Supreme Court, Appellate Division, Second Department, New York.
Apr 10, 2013
105 A.D.3d 791 (N.Y. App. Div. 2013)

Opinion

2013-04-10

Paul BIBBO, appellant, v. 31–30, LLC, et al., respondents.

Gordon & Haffner, LLP, Bayside, N.Y. (Steven Cohn and Steven R. Haffner of counsel), for appellant. Certilman Balin Adler & Hyman, LLP, East Meadow, N.Y. (John H. Gionis and Donna–Marie Korth of counsel), for respondents.



Gordon & Haffner, LLP, Bayside, N.Y. (Steven Cohn and Steven R. Haffner of counsel), for appellant. Certilman Balin Adler & Hyman, LLP, East Meadow, N.Y. (John H. Gionis and Donna–Marie Korth of counsel), for respondents.
WILLIAM F. MASTRO, J.P., REINALDO E. RIVERA, CHERYL E. CHAMBERS, and ROBERT J. MILLER, JJ.

In an action, inter alia, to recover damages for breach of contract, breach of covenant in deed, slander of title, and fraud, and pursuant to RPAPL article 15 to determine claims to real property, the plaintiff appeals, as limited by his brief, from so much of an order of the Supreme Court, Nassau County (Marks, J.), entered September 21, 2011, as granted those branches of the defendants' motion which were pursuant to CPLR 3211(a) to dismiss the first, third, fourth, fifth, and sixth causes of action.

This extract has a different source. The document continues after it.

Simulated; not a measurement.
{"material": "amorphous SiO₂/largely crystalline HfO₂ with an oxide layer of Al", "family": "dipole layers between amorphous silica and largely crystalline hafnia", "design": {"dopant": "Al", "codopant": null, "share": 50}, "added_cations_1e14_per_cm2": {"Al": 7.26}, "method": "Learned potentials made this structure. NEP89 quenched the two films, and PET-MAD relaxed them, and then, with every mass set to 25 u, melted the middle of the stack at 5000 K, held it at 3200 K for 4.5 ps, cooled it to 1400 K in 9 ps and then to 100 K, and relaxed it. r²SCAN at 500 eV (PAW, Γ point, dipole correction) then relaxed it for up to 12 steps, towards 0.12 eV/Å. Atoms tagged 0 stayed where the potentials put them, and those tagged 2 moved as one body. The undoped stacks' and crystalline oxides' values were calculated beforehand in the DFT code, with the same PAW files. A threshold shift is the vacuum step of a blank, which is the same stack with a layer of HfO₂, less this stack's.", "check_against_measurements": "This method missed its check: for six elements, differences between mean shifts were 0.32 V off, where 0.25 was allowed and predicting no change gives 0.44. That supports a large change's direction, and not its size. The other quantities are unchecked. Measured with Al alone, in other stacks: +40 mV for each 10¹⁴/cm² (Suarez-Segovia et al., IEEE Electron Device Letters), and +0.12 V for 0.56 nm of its oxide (Zheng et al., IEEE Transactions on Electron Devices, 2022).", "limits": "There is no silicon channel, gate metal or fixed charge, and the layer was put at the interface by hand. The potentials have no explicit long-range electrostatics. PET-MAD's energies favour large dipoles more than r²SCAN's do, so it probably exaggerates differences between layers. The slab's free faces can set its gap. The melt's height is fixed by an assumed volume for each oxide, which the added thickness mostly repeats.", "note": "This is one small glass. Its step scatters from glass to glass by 0.6 to 1.2 V, depending on the layer, so only the mean of many is a prediction. A state's shares are as the DFT code divides it among the atoms, and another division would give other shares.", "zero_of_the_shifts": "The blank only adds HfO₂ to HfO₂, which should shift nothing, yet its vacuum step lies 0.26 ± 0.05 V from that of the stack with no layer, for an unknown cause. So the zero of these shifts is unsure by about that much, and those from the blank were mostly more negative than the measured ones.", "threshold_shift_of_all_cells_V": {"mean": 0.183, "standard_error": 0.08, "cells": 128, "mean_from_the_stack_with_no_layer": 0.448}, "r2SCAN": {"vacuum_step_hafnia_less_silica_eV": -1.687, "slab_gap_eV": 3.627, "highest_filled_state_shares": {"Si": 0.01, "O": 0.94, "Hf": 0.01, "Al": 0.04}, "lowest_empty_state_shares": {"Si": 0.0, "O": 0.4, "Hf": 0.59, "Al": 0.01}, "threshold_shift_V": 0.314, "largest_force_left_eV_per_angstrom": 0.045, "dopants": {"Al": {"effective_coordination_number": 3.93, "oxygen_bond_angstrom": 1.786, "share_of_its_oxygens_on_Si": 0.4, "share_of_its_oxygens_on_Hf": 0.6}}, "Si_O_Si_bridges": 42, "oxygens_on_one_Si": 12, "O_O_bonds": 0}, "structure_from_the_learned_potentials": {"cell_angstrom": [10.5, 10.5, 28.0], "elements": "Si Si Si O Si O Si O O O O Si Si Si Si O O Si O Si Si O O Si O Si O O Si O O Si O Si O Si Si O Si Si Si O O O O O O O O Si O O O O Si O O O O O O O O O O O O O O O O O O Hf Hf O O O O O O O O O Hf O O O O O O O O Hf O O O Hf O Hf O O Hf O Hf Hf Hf O O O Hf O O Hf Hf O O Hf O O Hf Hf O O O Hf Hf O O Hf Hf O Hf O O O O Hf Hf O O Hf O O O Al O Al O O O O O O O O Al O Al O Al Al Al Al", "tags": "10111100011101110101110110100110100001000111000001010100100100000101011121111211211122212221211122121122112222222211222211212111121121211212122111111111111111111111", "positions_angstrom": [[3.148, 6.403, 11.185], [4.583, 10.281, 6.012], [5.901, 5.698, 10.966], [9.306, 2.377, 11.789], [8.227, 8.968, 11.54], [8.459, 4.072, 9.962], [7.96, 3.932, 8.398], [3.571, 0.845, 5.254], [2.392, 4.998, 7.516], [1.583, 3.289, 13.127], [5.901, 6.646, 9.625], [5.161, 3.412, 15.92], [2.43, 1.911, 5.771], [2.137, 8.778, 12.696], [4.743, 2.859, 10.441], [2.924, 0.494, 9.587], [4.439, 0.126, 7.615], [1.857, 3.91, 11.574], [9.932, 1.533, 7.27], [9.51, 3.901, 11.188], [9.612, 1.032, 10.996], [4.539, 5.953, 11.811], [4.771, 2.489, 8.793], [1.63, 10.414, 10.318], [5.77, 4.106, 10.603], [3.667, 1.329, 8.417], [3.162, 6.263, 9.585], [2.744, 3.464, 5.343], [8.448, 7.494, 6.569], [4.432, 10.357, 16.85], [2.009, 10.146, 11.886], [3.612, 7.319, 6.299], [2.03, 5.493, 11.918], [7.721, 10.218, 5.831], [0.664, 5.128, 5.65], [2.115, 6.365, 8.348], [6.062, 6.389, 8.038], [9.348, 10.199, 11.926], [2.249, 4.91, 5.891], [8.604, 1.15, 8.124], [9.87, 1.815, 5.667], [3.197, 3.339, 10.884], [0.79, 9.206, 9.566], [9.034, 8.106, 10.394], [9.361, 3.34, 5.329], [0.924, 1.578, 5.202], [7.606, 2.42, 7.939], [9.434, 7.773, 7.847], [8.337, 8.736, 5.529], [10.226, 7.963, 9.252], [4.711, 6.505, 7.178], [2.855, 8.651, 14.211], [7.852, 10.403, 7.443], [7.038, 6.194, 11.944], [9.651, 4.77, 6.073], [9.295, 4.494, 7.646], [0.705, 6.65, 9.155], [6.132, 10.405, 5.485], [3.072, 6.178, 5.243], [9.491, 4.868, 12.446], [4.128, 8.732, 5.713], [7.008, 7.414, 7.263], [8.808, 6.131, 5.739], [6.715, 4.896, 8.027], [2.352, 7.602, 7.309], [0.169, 5.373, 15.118], [8.712, 0.802, 5.087], [2.947, 7.919, 11.619], [2.51, 1.845, 7.398], [8.73, 0.8, 9.675], [5.066, 1.521, 11.213], [0.556, 3.834, 10.631], [8.684, 1.686, 22.839], [8.22, 6.769, 18.832], [3.377, 10.355, 18.772], [2.932, 5.572, 14.728], [0.07, 8.569, 15.484], [8.654, 3.437, 20.885], [9.509, 8.745, 19.144], [5.494, 4.97, 15.944], [1.0, 8.672, 22.913], [4.516, 8.717, 19.284], [4.567, 2.962, 17.383], [1.371, 2.751, 15.591], [4.809, 5.174, 21.369], [8.688, 8.678, 22.849], [8.651, 10.425, 20.893], [9.93, 5.202, 19.239], [5.928, 3.428, 21.073], [3.438, 1.679, 22.851], [8.657, 6.936, 20.883], [1.892, 9.182, 18.363], [0.684, 6.931, 21.084], [8.547, 3.541, 18.852], [2.407, 1.696, 18.547], [7.468, 1.896, 18.708], [3.44, 8.669, 22.839], [7.398, 6.927, 22.465], [9.998, 1.839, 19.252], [10.064, 5.182, 21.37], [9.197, 3.012, 14.504], [4.341, 5.097, 19.142], [7.393, 3.432, 22.465], [3.405, 6.908, 20.891], [4.72, 6.958, 18.371], [0.278, 8.588, 17.483], [10.064, 8.677, 21.382], [3.399, 10.431, 20.894], [3.4, 3.419, 20.885], [3.438, 5.165, 22.845], [10.065, 1.68, 21.377], [0.998, 1.68, 22.907], [0.995, 5.18, 22.903], [7.396, 10.429, 22.473], [1.312, 6.987, 14.834], [4.113, 3.067, 14.756], [0.676, 3.43, 21.087], [2.149, 10.426, 22.483], [6.249, 8.675, 22.897], [0.678, 10.427, 21.099], [5.925, 1.174, 17.592], [0.767, 2.069, 17.527], [6.243, 5.178, 22.894], [7.193, 10.138, 17.678], [8.685, 5.186, 22.836], [0.35, 5.268, 17.355], [9.637, 9.71, 14.1], [0.731, 8.081, 13.117], [4.842, 1.327, 19.263], [2.148, 6.922, 22.476], [8.724, 0.167, 18.741], [0.402, 0.657, 13.93], [4.808, 1.679, 21.375], [7.321, 5.008, 18.756], [6.246, 1.685, 22.898], [6.553, 7.429, 18.139], [7.008, 1.726, 13.07], [4.816, 8.673, 21.372], [4.623, 9.154, 15.1], [5.924, 10.429, 21.088], [1.501, 6.92, 16.858], [2.148, 3.426, 22.474], [5.93, 6.924, 21.074], [1.844, 4.083, 18.012], [7.943, 5.85, 14.621], [9.19, 4.804, 14.166], [5.58, 7.414, 14.324], [6.015, 0.558, 12.307], [8.353, 0.279, 15.038], [9.77, 3.512, 17.216], [10.279, 0.195, 17.346], [6.839, 9.714, 11.361], [6.497, 2.388, 15.874], [4.194, 7.404, 16.49], [8.26, 8.303, 13.069], [0.616, 1.149, 10.469], [7.164, 6.901, 13.527], [5.186, 10.242, 13.689], [0.328, 2.334, 14.162], [9.51, 6.879, 17.348], [3.415, 3.519, 18.769], [7.748, 1.862, 14.566], [2.554, 3.772, 14.626], [4.58, 6.214, 15.215]]}, "structure_after_r2SCAN": {"cell_angstrom": [10.5, 10.5, 28.0], "elements": "Si Si Si O Si O Si O O O O Si Si Si Si O O Si O Si Si O O Si O Si O O Si O O Si O Si O Si Si O Si Si Si O O O O O O O O Si O O O O Si O O O O O O O O O O O O O O O O O O Hf Hf O O O O O O O O O Hf O O O O O O O O Hf O O O Hf O Hf O O Hf O Hf Hf Hf O O O Hf O O Hf Hf O O Hf O O Hf Hf O O O Hf Hf O O Hf Hf O Hf O O O O Hf Hf O O Hf O O O Al O Al O O O O O O O O Al O Al O Al Al Al Al", "tags": "10111100011101110101110110100110100001000111000001010100100100000101011121111211211122212221211122121122112222222211222211212111121121211212122111111111111111111111", "positions_angstrom": [[3.235, 6.414, 11.145], [4.583, 10.281, 6.012], [5.959, 5.655, 10.946], [9.461, 2.394, 11.76], [8.281, 8.961, 11.487], [8.493, 4.047, 9.95], [7.96, 3.932, 8.398], [3.571, 0.845, 5.254], [2.392, 4.998, 7.516], [1.672, 3.282, 13.009], [5.92, 6.634, 9.63], [5.321, 3.322, 15.719], [2.43, 1.911, 5.771], [2.255, 8.772, 12.604], [4.782, 2.854, 10.421], [2.961, 0.475, 9.579], [4.439, 0.126, 7.615], [1.914, 3.96, 11.49], [9.932, 1.533, 7.27], [9.602, 3.908, 11.116], [9.66, 1.035, 10.957], [4.595, 5.894, 11.794], [4.771, 2.489, 8.793], [1.654, 10.392, 10.266], [5.844, 4.07, 10.579], [3.667, 1.329, 8.417], [3.194, 6.263, 9.554], [2.744, 3.464, 5.343], [8.448, 7.494, 6.569], [4.66, 10.28, 16.697], [2.056, 10.143, 11.827], [3.612, 7.319, 6.299], [2.075, 5.542, 11.877], [7.721, 10.218, 5.831], [0.664, 5.128, 5.65], [2.115, 6.365, 8.348], [6.062, 6.389, 8.038], [9.408, 10.188, 11.867], [2.249, 4.91, 5.891], [8.604, 1.15, 8.124], [9.87, 1.815, 5.667], [3.259, 3.393, 10.83], [0.822, 9.18, 9.52], [9.08, 8.077, 10.373], [9.361, 3.34, 5.329], [0.924, 1.578, 5.202], [7.606, 2.42, 7.939], [9.434, 7.773, 7.847], [8.337, 8.736, 5.529], [10.252, 7.943, 9.23], [4.711, 6.505, 7.178], [2.97, 8.62, 14.113], [7.852, 10.403, 7.443], [7.123, 6.118, 11.904], [9.651, 4.77, 6.073], [9.295, 4.494, 7.646], [0.71, 6.621, 9.151], [6.132, 10.405, 5.485], [3.072, 6.178, 5.243], [9.605, 4.886, 12.364], [4.128, 8.732, 5.713], [7.008, 7.414, 7.263], [8.808, 6.131, 5.739], [6.715, 4.896, 8.027], [2.352, 7.602, 7.309], [0.341, 5.277, 14.969], [8.712, 0.802, 5.087], [3.124, 7.952, 11.542], [2.51, 1.845, 7.398], [8.724, 0.825, 9.678], [5.072, 1.523, 11.217], [0.635, 3.868, 10.521], [8.934, 1.596, 22.646], [8.448, 6.684, 18.645], [3.632, 10.268, 18.584], [3.095, 5.496, 14.585], [0.217, 8.484, 15.322], [8.903, 3.347, 20.691], [9.756, 8.658, 18.961], [5.67, 4.875, 15.728], [1.249, 8.582, 22.719], [4.761, 8.634, 19.102], [4.762, 2.872, 17.187], [1.559, 2.672, 15.433], [5.058, 5.085, 21.176], [8.937, 8.589, 22.655], [8.901, 10.336, 20.699], [10.18, 5.109, 19.062], [6.178, 3.338, 20.879], [3.688, 1.589, 22.658], [8.906, 6.847, 20.69], [2.138, 9.126, 18.142], [0.933, 6.841, 20.89], [8.793, 3.462, 18.664], [2.646, 1.621, 18.388], [7.726, 1.821, 18.464], [3.689, 8.58, 22.646], [7.647, 6.838, 22.272], [10.246, 1.754, 19.07], [10.313, 5.093, 21.177], [9.328, 2.973, 14.389], [4.598, 4.99, 18.961], [7.642, 3.342, 22.272], [3.654, 6.818, 20.698], [4.956, 6.864, 18.216], [0.51, 8.499, 17.301], [10.314, 8.588, 21.189], [3.648, 10.342, 20.701], [3.649, 3.329, 20.692], [3.687, 5.076, 22.652], [10.314, 1.59, 21.184], [1.247, 1.591, 22.714], [1.244, 5.091, 22.71], [7.645, 10.34, 22.28], [1.449, 6.898, 14.639], [4.266, 2.978, 14.56], [0.926, 3.34, 20.893], [2.398, 10.336, 22.289], [6.498, 8.586, 22.703], [0.927, 10.338, 20.906], [6.172, 1.096, 17.387], [1.002, 1.97, 17.367], [6.492, 5.089, 22.701], [7.406, 10.033, 17.541], [8.934, 5.097, 22.643], [0.6, 5.175, 17.185], [9.758, 9.674, 14.004], [0.861, 8.027, 12.963], [5.106, 1.254, 19.067], [2.397, 6.832, 22.283], [8.958, 0.078, 18.546], [0.511, 0.622, 13.83], [5.057, 1.59, 21.182], [7.565, 4.922, 18.583], [6.495, 1.595, 22.705], [6.786, 7.338, 17.939], [7.194, 1.638, 12.887], [5.065, 8.584, 21.179], [4.766, 9.077, 14.969], [6.173, 10.339, 20.895], [1.708, 6.85, 16.652], [2.398, 3.336, 22.28], [6.179, 6.835, 20.881], [2.096, 4.008, 17.844], [8.117, 5.84, 14.56], [9.324, 4.765, 14.079], [5.723, 7.362, 14.2], [6.097, 0.523, 12.2], [8.474, 0.241, 14.935], [10.021, 3.423, 17.044], [10.502, 0.111, 17.15], [6.888, 9.675, 11.272], [6.657, 2.314, 15.667], [4.378, 7.307, 16.367], [8.343, 8.287, 13.002], [0.645, 1.128, 10.381], [7.313, 6.856, 13.458], [5.318, 10.206, 13.599], [0.458, 2.304, 14.031], [9.75, 6.778, 17.183], [3.655, 3.417, 18.588], [7.902, 1.809, 14.393], [2.717, 3.704, 14.469], [4.732, 6.139, 15.071]]}, "run_times": ["melt and quench of 2 cells with the learned potential PET-MAD, 64 runs (164 atoms): 2,243 to 5,578 s each on 4 vCPUs (AMD EPYC, Intel Xeon).", "r²SCAN relaxation, 128 runs (164 atoms): 92 to 671 s each on 16 vCPUs (AMD EPYC, Intel Xeon).", "HSE06 single point, 4 runs (164 atoms): 344 to 856 s each on 16 vCPUs (AMD EPYC, Intel Xeon)."]}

ORDERED that the order is affirmed insofar as appealed from, with costs.

The plaintiff entered into a contract of sale with the defendant 31–30, LLC (hereinafter the LLC), to purchase a parcel of residential property with an existing two-family dwelling. The property was one of two lots that would be created once the LLC subdivided its larger parcel. Under the terms of the contract, the LLC would construct a building on the adjoining lot. Thereafter, the LLC recorded a zoning lot declaration setting forth the allocation of available floor area for the single zoning lot under the City of New York's zoning resolution between the two subdivided lots. The plaintiff's lot was limited to the floor area in the existing two-family dwelling, and the remaining available floor area was allocated to the adjoining lot for a proposed six-story residential building. The closing and delivery of a deed with a covenant against grantor's acts took place more than a year after the zoning lot declaration was recorded.

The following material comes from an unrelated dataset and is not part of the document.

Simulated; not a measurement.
{"formula": "Hf4InGaC2", "space_group": "P-6m2", "property": "Bader charges", "method": {"name": "r²SCAN, with Bader's analysis of the density", "program": "our DFT code", "known_error": "In our tests on over 100 crystals, our DFT code's and VASP's mean charges of an element differed by 0.01 e in the median, and by about 0.3 e at most, in perchlorates, where our DFT code's match a calculation with all the electrons."}, "notes": ["Sites are numbered by element in the order of the structure's list, and are given only where an element's atoms differ by 0.05 e or more.", "A Bader charge is not an oxidation state: in a salt it's usually smaller, and in an alloy it also counts how the atoms share the space.", "Our own script averages the atoms' charges, and gives any maximum of the density on a bond between two like atoms of a non-metal or metalloid to those atoms.", "Electrons between the atoms, as in an electride, count as an atom's unless the density has a maximum there.", "The values leave out spin–orbit coupling."], "structure": {"cell": {"a": 3.297, "c": 14.361}, "sites": [["Hf", "2g", 0, 0, 0.3443], ["Hf", "2h", "1/3", "2/3", 0.1726], ["In", "1a", 0, 0, 0], ["Ga", "1d", "1/3", "2/3", 0.5], ["C", "2i", "2/3", "1/3", 0.2576]], "relaxed_in": "r²SCAN", "starting_structure": "a calculated one from the Open Quantum Materials Database"}, "values": {"mean_charges_e": {"Hf": 1.65, "In": -0.94, "Ga": -1.09, "C": -2.29}, "charges_of_unlike_sites_e": {"Hf1": 1.67, "Hf2": 1.62}, "mean_basin_volumes_Å3": {"Hf": 13.9, "In": 27.4, "Ga": 23.9, "C": 14.1}}, "ground_state": {"method": "r²SCAN", "program": "our DFT code", "energy_above_hull_meV_per_atom": 21, "magnetic_order": "none"}, "run_times": {"this_property": ["Our DFT code, r²SCAN single point with Bader charges (8 atoms, 900 k-points): 34 s on 4 vCPUs (AMD EPYC)."]}}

Nearly three years after closing, the plaintiff commenced this action against the LLC and its principal, George Elliot, alleging that the LLC improperly conveyed the proportional share of development rights in his property to the adjoining property. The plaintiff asserted, inter alia, causes of action to recover damages for breach of contract, breach of covenant in deed, slander of title, and fraud, and to determine claims to real property pursuant to RPAPL article 15. The defendants moved, inter alia, pursuant to CPLR 3211(a)(1) and (7) to dismiss the complaint. The Supreme Court granted the motion.

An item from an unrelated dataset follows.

"AsH₂, which leaves", "length_ang": 2.421, "bond_order": 0.98, "charge": -0.11}, {"atoms": "Ga2–O1", "group": "OH₂", "length_ang": 1.999, "bond_order": 0.42, "charge": -0.72, "hydrogen_bonds_accepted": 0, "angle_from_the_leaving_atom": 108}, {"atoms": "Ga2–O3", "group": "OH", "length_ang": 1.862, "bond_order": 0.67, "charge": -0.88, "hydrogen_bonds_accepted": 1, "angle_from_the_leaving_atom": 125}, {"atoms": "Ga2–O7", "group": "O(O)", "length_ang": 1.915, "bond_order": 0.56, "charge": -0.53, "hydrogen_bonds_accepted": 1, "angle_from_the_leaving_atom": 114}], "imaginary_modes_counted_as_real_per_cm": ["37i"]}], "net_reaction": {"about": "That bond's reaction with the neutral reagent, between separate molecules in the continuum with no explicit water, each at 1 mol/L but for water, which is pure. The path's own products may differ from these, as by taking up water. Against eight measured equilibria, ωB97M-V's net reactions are 28 kJ/mol (109%) too favourable for the four in which HF replaces a borate's OH, and 6 (47%) off on average for the rest.", "smiles": "OO + [OH][Ga]([OH])(<-[OH2])[AsH2] >> O + [OH][Ga]([OH])(<-[OH2])[O][AsH2]", "free_energy_at_25_C_kJ_per_mol": {"ωB97M-V": -310.3, "PBE0-D3(BJ)": -292.1, "r²SCAN-D4": -298.9, "LC-ωPBE-D3(BJ)": -309.0, "CCSD(T)": -316.4, "ωB97M-V in C-PCM": -293.4}, "energy_without_thermal_terms_by_ωB97M-V_kJ_per_mol": -324.6}, "other_saddles_or_held_points": {"about": "These are the structures' own B3LYP-D4 energies, with no thermal terms, above the reactants' complex. None is on the paths above.", "list": [{"between": ["the reactants' complex", "intermediate 3"], "is_a_saddle": true, "energy_kJ_per_mol": 75.3, "changing_bonds_ang": ["Ga–O 2.76", "Ga–O 2.00", "O–H 1.58", "O–H 1.41", "O–H 1.28", "O–H 1.07", "O–H 1.15"]}, {"between": ["the reactants' complex", "the products' complex"], "is_a_saddle": true, "energy_kJ_per_mol": 105.2, "changing_bonds_ang": ["Ga–As 2.57", "Ga–O 2.04", "As–O 2.82", "O–O 1.71"]}]}, "starts_in_the_search": 6671, "doubts": ["Some of these results are doubtful; see the notes after them."], "series": ["Ga(OH)₂(H₂O) bound to an element of group V, in which what changes is the group that leaves", "M(OH)₂(H₂O)–AsH₂, in which what changes is the element M", "Ga(OH)₂(H₂O)–AsH₂ with each etchant"], "structures_ang": {"the separate cluster": ["O 1.204 1.830 0.206", "Ga 0.105 0.478 -0.433", "O -0.895 -0.061 1.330", "O -1.271 1.436 -1.225", "As 0.986 -1.588 -1.354", "H 2.050 1.479 0.519", "H -0.441 -0.756 1.840", "H -1.039 0.674 1.952", "H -1.886 0.853 -1.692", "H 1.527 -2.030 0.004", "H -0.340 -2.316 -1.146"], "the reactants' complex": ["O 1.393 0.545 -0.069", "Ga 0.337 -0.850 0.891", "O 0.081 -0.080 2.575", "O -1.278 -0.474 -0.023", "As 1.483 -2.972 0.642", "O -1.565 2.117 -0.495", "O -0.294 2.631 -0.046", "O -0.856 -1.119 -2.618", "O -0.503 2.512 2.581", "O 1.745 -0.359 -2.503", "H 1.591 0.258 -1.017", "H 0.752 -0.359 3.215", "H -2.052 -0.894 0.382", "H 0.849 1.381 -0.133", "H 0.372 -3.727 1.369", "H 0.854 -3.215 -0.728", "H -1.489 1.129 -0.318", "H -0.413 2.690 0.953", "H -1.078 -0.933 -1.666", "H -0.947 -2.079 -2.714", "H -0.295 1.534 2.646", "H -1.412 2.604 2.907", "H 0.809 -0.657 -2.657", "H 1.916 0.320 -3.174"], "saddle 1": ["O 1.385 0.394 -2.209", "Ga -0.198 1.287 -1.781", "O -0.598 2.497 -3.120", "O 0.624 2.427 -0.352", "As -1.856 -0.023 -0.572", "O -1.121 -1.283 3.316", "O -1.456 -0.775 1.665", "O 0.167 -2.717 0.635", "O 0.886 0.843 1.656", "O 2.147 -0.933 -0.025", "H 1.261 -0.224 -2.945", "H -1.539 2.729 -3.113", "H 0.720 1.877 0.510", "H 0.109 3.222 -0.133", "H -2.537 -0.817 -1.676", "H -2.952 1.005 -0.384", "H -2.045 -1.462 3.555", "H -0.924 -1.529 1.282", "H 0.941 -2.152 0.391", "H 0.495 -3.305 1.332", "H 0.020 0.382 1.734", "H 1.452 0.186 1.182", "H 3.089 -1.158 -0.061", "H 1.931 -0.468 -0.886"], "intermediate 1": ["O -1.479 -0.856 2.205", "Ga -0.585 -1.557 0.746", "O -0.462 -3.388 0.833", "O 1.204 -0.820 0.989", "As -1.230 -0.613 -1.446", "O 0.139 -0.161 -2.397", "O 2.292 -1.243 -1.347", "O -1.592 1.822 1.922", "O 1.081 2.185 -1.613", "O 1.022 1.753 1.082", "H -2.346 -1.272 2.328", "H -0.256 -3.776 -0.031", "H 1.742 -0.997 0.148", "H 1.166 0.203 1.069", "H -2.104 0.611 -1.315", "H -2.082 -1.528 -2.290", "H 1.499 -0.832 -1.820", "H 3.047 -0.672 -1.554", "H -1.625 0.841 2.082", "H -1.717 2.228 2.792", "H 0.489 2.878 -1.939", "H 0.690 1.320 -1.946", "H 1.020 1.987 0.118", "H 0.090 1.886 1.387"], "saddle 2": ["O 1.670 -1.059 -1.418", "Ga 0.575 0.423 -1.618", "O 0.973 1.314 -3.182", "O 0.875 1.513 -0.096", "As -1.828 -0.210 -1.441", "O -1.365 -1.763 1.800", "O -2.453 0.092 0.163", "O 1.317 -2.023 1.106", "O 2.421 0.353 1.810", "O -1.163 1.913 1.142", "H 1.557 -1.688 -2.146", "H 0.323 2.006 -3.376", "H 1.514 1.116 0.555", "H -0.147 1.767 0.543", "H -2.119 -1.665 -1.699", "H -2.772 0.477 -2.395", "H -1.422 -1.399 2.696", "H -1.793 -1.078 1.216", "H 1.391 -1.771 0.151", "H 0.360 -1.935 1.329", "H 3.369 0.307 1.615", "H 2.076 -0.565 1.647", "H -1.814 1.104 0.701", "H -1.546 2.770 0.897"], "intermediate 2": ["O 0.441 0.294 1.634", "Ga -0.212 1.250 0.178", "O -1.815 2.056 0.623", "O 1.129 2.332 -0.501", "As -0.656 -0.592 -1.481", "O -3.399 -0.171 1.268", "O 0.040 -2.154 -0.951", "O 3.057 0.635 -1.402", "O 2.236 -1.354 0.361", "O -1.194 -1.904 1.770", "H 0.643 0.851 2.400", "H -2.171 2.590 -0.103", "H 0.798 2.950 -1.171", "H 2.835 0.386 -2.312", "H -0.119 -0.420 -2.877", "H -2.075 -1.014 -1.718", "H -2.910 0.650 1.031", "H -0.937 -2.286 0.912", "H 2.613 -0.708 -0.283", "H 2.365 1.300 -1.144", "H 0.905 -1.953 -0.483", "H 1.701 -0.785 0.965", "H -0.588 -1.127 1.851", "H -2.687 -0.827 1.432"], "saddle 3": ["O 1.528 -0.264 -0.421", "Ga 0.574 -0.469 1.165", "O 1.471 -0.464 2.772", "O -0.904 0.658 1.170", "As -0.386 -2.820 0.907", "O 1.731 2.329 1.223", "O -0.833 -3.235 -0.775", "O -0.595 1.111 -1.515", "O -1.965 -1.214 -2.145", "O 0.572 3.582 -1.001", "H 1.702 -1.125 -0.829", "H 2.257 -1.030 2.740", "H 0.131 2.763 -1.331", "H 0.261 0.633 -1.392", "H -1.618 -3.195 1.693", "H 0.514 -3.989 1.194", "H 1.288 2.696 2.002", "H 1.225 3.808 -1.681", "H -2.886 -1.079 -1.875", "H -1.707 0.183 1.434", "H -0.936 1.094 -0.586", "H -1.520 -0.347 -1.980", "H -1.245 -2.448 -1.230", "H 1.341 2.820 0.463"], "the products' complex": ["O -0.757 1.536 -0.547", "Ga 0.854 1.097 0.460", "O 0.685 1.939 2.086", "O -0.708 0.433 -2.915", "As 2.176 -1.743 1.361", "O 0.855 -0.761 0.535", "O 2.268 1.684 -0.552", "O -2.866 0.641 0.707", "O 0.308 -1.836 -1.871", "O -1.549 -1.599 1.432", "H -0.755 1.158 -1.486", "H 0.003 1.519 2.632", "H -0.294 -0.432 -2.647", "H -0.062 0.860 -3.499", "H 2.211 -0.953 2.675", "H 3.374 -0.963 0.809", "H 2.369 2.646 -0.505", "H -2.480 -0.224 1.013", "H -3.600 0.405 0.119", "H 0.542 -1.466 -0.976", "H 1.149 -2.136 -2.248", "H -0.643 -1.320 1.127", "H -1.470 -1.710 2.391", "H -1.612 1.225 -0.101"], "saddle 4": ["O 1.059 0.156 -2.259", "Ga -0.397 1.195 -1.730", "O -0.814 2.351 -3.109", "O 0.376 2.422 -0.330", "As -1.938 -0.076 -0.349", "O -0.879 -1.258 3.485", "O -1.351 -0.785 1.854", "O 0.224 -2.742 0.781", "O 0.948 0.865 1.642", "O 2.111 -0.949 -0.077", "H 1.657 0.630 -2.857", "H -1.664 2.791 -2.957", "H 1.164 2.917 -0.610", "H 0.636 1.875 0.497", "H -2.717 -0.891 -1.369", "H -3.008 0.961 -0.082", "H -1.776 -1.464 3.792", "H -0.847 -1.543 1.443", "H 0.947 -2.169 0.426", "H -0.176 -3.153 0.000", "H 0.102 0.386 1.800", "H 1.491 0.209 1.142", "H 3.043 -1.185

“On a motion to dismiss the complaint pursuant to CPLR 3211(a)(7) for failure to state a cause of action, the court must afford the pleading a liberal construction, accept all facts as alleged in the pleading to be true, accord the plaintiff the benefit of every possible inference, and determine only whether the facts as alleged fit within any cognizable legal theory” ( Breytman v. Olinville Realty, LLC, 54 A.D.3d 703, 703–704, 864 N.Y.S.2d 70;see Sokoloff v. Harriman Estates Dev. Corp., 96 N.Y.2d 409, 414, 729 N.Y.S.2d 425, 754 N.E.2d 184). On a motion to dismiss pursuant to CPLR 3211(a)(1) “on the ground that the action is barred by documentary evidence, such motion may be appropriately granted only where the documentary evidence utterly refutes plaintiff's factual allegations, conclusively establishing a defense as a matter of law” ( Goshen v. Mutual Life Ins. Co. of N.Y., 98 N.Y.2d 314, 326, 746 N.Y.S.2d 858, 774 N.E.2d 1190;see Leon v. Martinez, 84 N.Y.2d 83, 88, 614 N.Y.S.2d 972, 638 N.E.2d 511).

Since title to the property had closed and the deed was delivered, “any claims the plaintiff might have had arising from the contract of sale were extinguished by the doctrine of merger unless there was a clear intent evidenced by the parties that a particular provision of the contract of sale would survive the delivery of the deed” ( Ka Foon Lo v. Curis, 29 A.D.3d 525, 526, 815 N.Y.S.2d 131 [internal quotation marks omitted]; see Novelty Crystal Corp. v. PSA Institutional Partners, L.P., 49 A.D.3d 113, 115, 850 N.Y.S.2d 497;Davis v. Weg, 104 A.D.2d 617, 619, 479 N.Y.S.2d 553). However, since the contract provision upon which the plaintiff relies in asserting his breach of contract cause of action expressly states that it survives the closing, the doctrine of merger does not apply.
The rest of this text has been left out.